A population has a mean of 180 and a standard deviation of 24. A sample of 100 observations will be taken. The probability that

jeka94

Answer:

The probability that the mean from that sample will be between 183 and 186 is 0.0994 = 9.94%.

Step-by-step explanation:

To solve this question, we need to understand the normal probability distribution and the central limit theorem.

Normal Probability Distribution:

Problems of normal distributions can be solved using the z-score formula.

In a set with mean $\mu$ and standard deviation $\sigma$ , the z-score of a measure X is given by:

$Z = \frac{X - \mu}{\sigma}$

The Z-score measures how many standard deviations the measure is from the mean. After finding the Z-score, we look at the z-score table and find the p-value associated with this z-score. This p-value is the probability that the value of the measure is smaller than X, that is, the percentile of X. Subtracting 1 by the p-value, we get the probability that the value of the measure is greater than X.

Central Limit Theorem

The Central Limit Theorem estabilishes that, for a normally distributed random variable X, with mean $\mu$ and standard deviation $\sigma$ , the sampling distribution of the sample means with size n can be approximated to a normal distribution with mean $\mu$ and standard deviation $s = \frac{\sigma}{\sqrt{n}}$ .

For a skewed variable, the Central Limit Theorem can also be applied, as long as n is at least 30.

A population has a mean of 180 and a standard deviation of 24.

This means that $\mu = 180, \sigma = 24$

A sample of 100 observations will be taken.

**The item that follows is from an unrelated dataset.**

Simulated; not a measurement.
{"formula": "BaCuSb3", "space_group": "Cmcm", "property": "optical response and colour of a metal", "method": {"name": "r²SCAN+rVV10", "program": "dft", "known_error": "In our tests on 21 metals, its reflectance near 633 nm missed the measured one by 4 percentage points in the median, but by 19 to 28 in copper, TiN and AuAl₂, and in an earlier test by 38 in VN."}, "notes": ["The spectrum is that of independent particles, without local fields or spin–orbit coupling. The free electrons' damping isn't calculated, but taken as 0.1 eV. The transitions between bands are smeared by 0.1 eV, and their lifetimes, which would smooth peaks and dips, are left out.", "A reflectance is a flat surface's at normal incidence, and the colour is that of its mirror reflection in daylight. They and ε are means over polarisations. The film is free-standing and has that mean ε, and the sunlight is AM1.5G. The sphere is far smaller than the wavelength, and a value for a range is a mean over photon energy.", "r²SCAN+rVV10 puts the filled d bands of Cu too high, so any transitions from them begin too low, in a true metal by some tenths of an eV.", "The lowest plasmon is taken as the first energy at which ε₁ rises through zero with an ε₂ under 2, or under 5 if that zero is sharp. The strongest peak of energy loss can lie far higher. Over 8 eV ε₁ often grazes zero, so the plasmon can be many eV wide, and another zero could have counted. Its energy hasn't been tested against measurement."], "structure": {"cell": {"a": 7.704, "b": 9.983, "c": 7.213}, "sites": [["Ba", "4c", 0, 0.2325, 0.25], ["Cu", "4c", 0, 0.6164, 0.25], ["Sb", "4c", 0, 0.8798, 0.25], ["Sb", "8e", 0.2894, 0, 0]], "relaxed_in": "r²SCAN+rVV10", "starting_structure": "a calculated one from the Alexandria database"}, "values": {"unscreened_plasma_energy_of_free_electrons_eV": 5.18, "least_unscreened_plasma_energy_over_polarisations_eV": 1.42, "polarisation_of_plasmon_and_onset": "along c", "lowest_plasmon_eV": 12.82, "interband_onset_eV": null, "reflectance_percent": {"450 nm": 52, "550 nm": 55, "633 nm": 57, "650 nm": 57}, "permittivity_at_633_nm": {"ε1": -2.5, "ε2": 16}, "interband_ε2": {"0.5 eV": 41, "0.75 eV": 26, "1 eV": 17, "1.25 eV": 20, "1.5 eV": 19, "2 eV": 15, "3 eV": 13, "5 eV": 7.4}, "plasmonic_quality_−ε1/ε2_at_633_nm": 0.16, "colour_CIELAB": {"L*": 79, "a*": 1, "b*": 3, "C*": 3}, "sunlight_absorbed_by_an_opaque_piece_percent": 41, "daylight_through_a_10_nm_film_percent": 31, "width_of_hyperbolic_range_eV": 0.83, "absorption_of_a_small_sphere_in_water_um2_per_um3": {"400 to 700 nm": 14, "700 to 1350 nm": 4.4}, "mean_interband_ε2_from_800_to_2500_nm": 23}, "ground_state": {"method": "r²SCAN+rVV10", "program": "dft", "energy_above_hull_meV_per_atom": 65, "magnetic_order": "none"}, "notes_on_the_results": {"notes": ["The free electrons' plasma energy is 5.18 eV (5.8 along a, 1.4 along b and 6.7 along c). The plasmon is given for light polarised along c, where the crystal conducts best. With the transitions between bands, the lowest plasmon lies at 12.82 eV, where that polarisation's ε₁ rises through zero and ε₂, with the free electrons' part, is 0.61.", "For light polarised along c, the ε₂ of the transitions between bands is already over 1 at 0.3 eV, the lowest energy that is looked at, so no onset is given. A clear window, in which it stays under 1 just above the plasmon, is looked for only where the plasmon lies under 5 eV.", "At 633 nm, by axis, ε is −18 + 20i along a, 15 + 12i along b and −3.9 + 15i along c. Depending on the polarisation, it reflects 74% along a, 41% along b and 55% along c, a contrast of 33 points.", "The absorption of a small sphere of it in water has no strong, clear peak between 0.5 and 5 eV, but rises to 72 μm² per μm³ by 5 eV. The sphere's plasmon needs ε₁ near −3.5 and a small ε₂.", "From 0.48 eV to 1.31 eV the crystal is hyperbolic: ε₁ is negative for one polarisation and positive for another, and in both larger in size than ε₂. The loss matters least at 1.00 eV, where ε is −27 + 37i along a, 14 + 7.5i along b and −37 + 15i along c. Its lower end is set by the positive ε₁, and just beyond it ε is 9.5 + 9.6i along b. Its upper end is set by the negative ε₁, and just beyond it ε is −14 + 15i along c.", "The remaining notes are on the crystal's structure and ground state.", "The crystal's relaxation began in space group P2_1/m with 10 atoms in the primitive cell, and ended within 0.03 Å of the higher symmetry of space group Cmcm."]}, "run_times": {"this_property": ["r²SCAN+rVV10 single point with independent-particle optics (10 atoms, 210 k-points, 105-point k-mesh for the optics, 162 bands, k·p interpolation between the k-points): 73 s on 16 vCPUs (AMD EPYC)."]}}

This means that $n = 100, s = \frac{24}{\sqrt{100}} = 2.4$

The probability that the mean from that sample will be between 183 and 186 is:

This is the pvalue of Z when X = 186 subtracted by the pvalue of Z when X = 183. So

X = 186

$Z = \frac{X - \mu}{\sigma}$

By the Central Limit Theorem

$Z = \frac{X - \mu}{s}$

$Z = \frac{186 - 180}{2.4}$

$Z = 2.5$

$Z = 2.5$ has a pvalue of 0.9938

X = 183

$Z = \frac{X - \mu}{s}$

$Z = \frac{183 - 180}{2.4}$

$Z = 1.25$

$Z = 1.25$ has a pvalue of 0.8944

0.9938 - 0.8944 = 0.0994

The probability that the mean from that sample will be between 183 and 186 is 0.0994 = 9.94%.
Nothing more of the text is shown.